They exist in numerous cities. The bane of many frustrated drivers looking for a free parking space — free of charge and free as in available.
I invested a year in working with a German woman. I served as her ESL teacher while she lives here temporarily in tandem with her husband’s assignment at Roche Molecular Systems. She lives in Lafayette. For the uninitiated, Lafayette is an upscale community. Wealth. The entire Bay Area of Northern California is a reflection of the wealth that exists among the population who, to a large degree, follow the lead that IT provides.
On visits to my student’s home, I discovered a wonderful little thrift shop. I view thrift shops as God’s way of saying, “Shop here Cyndi, you can’t go wrong.” And I don’t. A sweet, green polka-dot dress. Primary color candle-stick holders.

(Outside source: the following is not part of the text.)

[DFT-r2SCAN] thoreaulite (SnTa2O6): volumetric mass density = 8.19 g/cc, energy relative to the most stable decomposition products = -31 meV/atom, E_coh = 6.73 eV per atom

A tie-front skirt. Greeting cards. These are a few of my finds, but I also found something else less endearing. When I pulled into the small parking lot, I found every space had a meter. Twenty-five cents will get you 3 minutes. I grumbled while I fed the meter 15 minutes worth of change. I made it my mission to mildly complain to the first clerk I found in the shop.
I questioned the lady behind the counter. “I think of Lafayette as being a wealthy community. Why do you need parking meters?” She didn’t hesitate. “Lafayette is a wealthy community because we have parking meters.” Duly noted.